What you need to do => Using the forum thread on a bug in a recursive search program, please explain in one to three sentences why, according to the reply addressed to Sandresh, the program mistakenly gets a maximal depth of 9 for each search.

Selected text =>
━━━━━━
Doing so might actually result in 256 or so as you claim, but that would be
introducing a bug and not eliminating it. Sorry, these arguments have only
served to convince me even further of the correctness and workability
of this algorithm.

In article <e0uug0$2mq8$1@digitaldaemon.com>, kwilson@nowhere.com says...
>
>Hi there Sandresh,
>
>The "bug" within your program is simply that your base case (or terminating
>case) for the recursion is (size == 1) and you increment/decrement a variable
>(ie. depth)  outside of this base case "if" statement.
>
>This leads to a recursively maximized value of 9 (or log base 2 of 512), as pointed out. Then, since no variable is updated in the base case "if" statement, you don't actually add to the comparison total accordingly. Thus you mistakenly get a maximal depth of 9 for each search. This is not actually the depth to find the element you are searching for, but rather the depth to the "size == 1" base case.
━━━━━━
Data extract =>

compound  system  theory  remark  thermodynamic threshold (T = 0 K) [eV]
gas-phase dissociative electron attachment e⁻ + BHMe2 → BHMe + CH3⁻  -  ωB97M-V//ωB97X-D3(BJ)  not checked against measurements  4.47
gas-phase dissociative ionization e⁻ + MoCpF → MoF⁺ + Cp + 2 e⁻  -  CCSD(T)//ωB97X-D3(BJ)  not checked against measurements; some of this molecule's thresholds have a large triples correction  12.18
gas-phase dissociative electron attachment e⁻ + WO2(OiPr)2 → WO(OiPr)2⁻ + O  -  ωB97M-V//ωB97X-D3(BJ)  not checked against measurements  6.32
electron-impact ion-pair formation from gas-phase FeO(OH) yielding FeO⁺ and OH⁻  -  CCSD(T)//ωB97X-D3(BJ)  not checked against measurements; some of this molecule's thresholds have a large triples correction; a ground state's spin is unsure  10.80
gas-phase dissociative ionization e⁻ + SiF3(dmp) → SiF3 + dmp⁺ (rearranged) + 2 e⁻  dmp: 3-dimethylaminopropyl  ωB97M-V//ωB97X-D3(BJ)  not checked against measurements  9.43
the gas-phase dissociative electron attachment e⁻ + HNCO → CO + NH⁻  parent molecule: isocyanic acid  PBE0-D3(BJ)//ωB97X-D3(BJ)  not checked against measurements  3.82
gas-phase EI fragmentation HSO2 + e⁻ → [SO2]⁺ + H + 2e⁻  -  CCSD(T)//ωB97X-D3(BJ)  not checked against measurements  12.99
B(NH2) + Cl⁻ channel of DEA to gaseous BCl(NH2)  -  ωB97M-V//ωB97X-D3(BJ)  not checked against measurements  0.04
gas-phase dissociative attachment (e + Fe(CO)3(PH3) → PH3 + Fe(CO)3⁻)  -  B2GP-PLYP-D3(BJ)//ωB97X-D3(BJ)  not checked against measurements; a ground state's spin is unsure; spin-contaminated  -0.39
gas-phase dissociative electron attachment e⁻ + BH(NMe3) → B(NMe3) + H⁻  -  B2GP-PLYP-D3(BJ)//ωB97X-D3(BJ)  not checked against measurements; a ground state's spin is unsure  3.06
gas-phase dissociative ionization e⁻ + SiH3(Me-amd) → SiH3 + Me-amd⁺ (rearranged) + 2 e⁻  Me-amd: N,N'-dimethylacetamidinato  ωB97M-V//ωB97X-D3(BJ)  not checked against measurements  12.13
SiF2Br + F⁻ channel of DEA to gaseous SiF3Br  -  ωB97M-V//ωB97X-D3(BJ)  not checked against measurements  3.50
gas-phase dissociative electron attachment e⁻ + TiCl3(NHtBu) → TiCl3⁻ + NHtBu  -  PBE0-D3(BJ)//ωB97X-D3(BJ)  not checked against measurements  1.21
the gas-phase dissociative electron attachment e⁻ + CuCl(thf) → Cu(thf) + Cl⁻  thf: tetrahydrofuran  B2GP-PLYP-D3(BJ)//ωB97X-D3(BJ)  not checked against measurements  1.37
the gas-phase ion-pair formation e⁻ + GaF(OH) → Ga(OH)⁺ + F⁻ + e⁻  -  r²SCAN-D4//ωB97X-D3(BJ)  not checked against measurements  9.61
the gas-phase ion-pair formation e⁻ + ZnEt(NH2) → ZnEt⁺ + NH2⁻ + e⁻  -  r²SCAN-D4//ωB97X-D3(BJ)  not checked against measurements  9.94
the gas-phase dissociative ionization e⁻ + Ba(OH)2 → Ba(OH) + OH⁺ + 2 e⁻  -  CCSD(T)//ωB97X-D3(BJ)  not checked against measurements  17.43
electron-impact ion-pair formation from gas-phase BCl(OH) yielding BCl⁺ and OH⁻  -  B2GP-PLYP-D3(BJ)//ωB97X-D3(BJ)  not checked against measurements  12.70
gas-phase dissociative electron attachment e⁻ + MeCpH → MeCp + H⁻  parent molecule: 1-methylcyclopentadiene  B2GP-PLYP-D3(BJ)//ωB97X-D3(BJ)  not checked against measurements  2.84
electron-impact ion-pair formation from gas-phase TeOBr giving TeBr⁺ and O⁻  -  B2GP-PLYP-D3(BJ)//ωB97X-D3(BJ)  not checked against measurements  10.72
gas-phase dissociative ionization e⁻ + Bi(NMe2) → Bi⁺ + NMe2 + 2 e⁻  -  PBE0-D3(BJ)//ωB97X-D3(BJ)  not checked against measurements; a ground state's spin is unsure; an atom's spin-orbit lowering may be too small  8.90
SiClBr + F⁻ channel of DEA to gaseous SiFClBr  -  CCSD(T)//ωB97X-D3(BJ)  not checked against measurements  1.29
IrHCl2⁻ + H dissociation channel of electron attachment to an isolated IrH2Cl2 molecule  -  ωB97M-V//ωB97X-D3(BJ)  not checked against measurements  -0.30
YCl2 + F⁻ channel of DEA to gaseous YFCl2  -  PBE0-D3(BJ)//ωB97X-D3(BJ)  not checked against measurements  3.41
━━━━━━
Result of this task => The depth variable is incremented or decremented outside of the base case "if" statement (size == 1), which leads to a recursively maximized value of 9, or log base 2 of 512. Since no variable is updated inside that base case statement, the comparison total is not added to accordingly, so the 9 is the depth to the "size == 1" base case and not the depth to find the element being searched for.